China’s central bank announced it would cut the Required Reserve Ratio (RRR) for most banks by 1.0% effective October 15 for the fourth time in 2018, a little over three months after the PBOC announced a similar cut on June 24, as Beijing seeks to stimulate the slowing economy amid the growing trade war with the US, a slumping stock market, a sliding yuan and a record number of bond defaults.

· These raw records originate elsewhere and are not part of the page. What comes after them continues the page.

formula; symmetry; method; real part of the dielectric constant at a wavelength of 633 nm; Im(ε) at 633 nm
Au2PdCa4; R-3m; r²SCAN; -5.4; 8.4
Bi4Rh2Ba3; C2/m; r2SCAN+rVV10; 1.4; 14
Al3Zn4La2Si; P-4m2; r²SCAN; -1.2; 28
Cu2ScYAs4; P4mm; r²SCAN; 2.7; 14
Bi2La2O7; Fd-3m; r²SCAN; 5.1; 0.04
AgZrSc2; Imm2; r²SCAN; -2.4; 21
Ga3Au5Ba2; P-4m2; r²SCAN; -11; 17
CoYP; P6_3/mmc; r²SCAN; -4.9; 11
[r2SCAN+rVV10] Cl-covered Si(001)-2×1, reaction Ge2H6(g) + Cl* → GeH3* + GeH3Cl(g) (exchange with a surface group; the two bonds swap partners) at a surface Si atom, 2.36 nm² cell: zero-point energy correction to the activation energy from the adsorbed state = -0.02 eV, ΔE_ZPE of the TS with respect to the separated reactants = -0.01 eV, ZPE correction to the adsorption energy of the unreacted adsorbed state = 0.01 eV
[r2SCAN+rVV10] OH-terminated α-cristobalite SiO2(101), 4.9 single SiOH/nm², reaction O-Hf(NEt2)3* → O-Hf(NEt2)(NEtCHMe)* + HNEt2 (hydrogen transfer between ligands; following O-H* + Hf(NEt2)4 → O-Hf(NEt2)3* + HNEt2; the grafted Hf is bonded to one O and one OH of the surface), 1.63 nm² slab cell: ΔZPE‡ = -0.14 eV
[r2SCAN+rVV10] clean Si(001)-2×1, with one Ge atom just under the site, reaction SiH3CH3(g) → SiH2CH3* + H* (dissociative adsorption) at the two atoms of one dimer (bare Si and bare Si), 2.36 nm² cell: zero-point energy correction to the activation energy from the adsorbed state = -0.02 eV, ΔE_ZPE of the TS with respect to the separated reactants = 0.00 eV, ZPE correction to the adsorption energy of the unreacted adsorbed state = 0.03 eV, zero-point vibrational contribution to the energy of reaction, with the separated reactants as the zero of energy and the product as the final state = 0.05 eV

The People’s Bank of China announced on Sunday local time that it lowered the required reserve ratio for some lenders by 1 percentage point according to a statement on its  website. The cut, which will apply to a wide range of banks including large commercial banks, joint stock commercial banks, city commercial banks, non-county rural banks and foreign banks, will release a total of 1.2 trillion yuan ($175 billion), of which 450 billion yuan will be used to repay existing medium-term funding facilities which are maturing, and the remaining RMB 750bn will help offset the seasonal rise in liquidity demand during the second half of the month due to tax payments, according to the PBOC.

But the real reason behind the RRR cut is that it is intended to boost sentiment before the onshore equity market re-opens on Monday after the week-long holidays, as well as to support liquidity conditions at a time when global interest rates have suddenly spiked to multi-year highs..

Commenting on the cut, Goldman economists said that while they had been expecting one RRR cut per quarter in H2, “the 1pp magnitude surprised us on the upside.”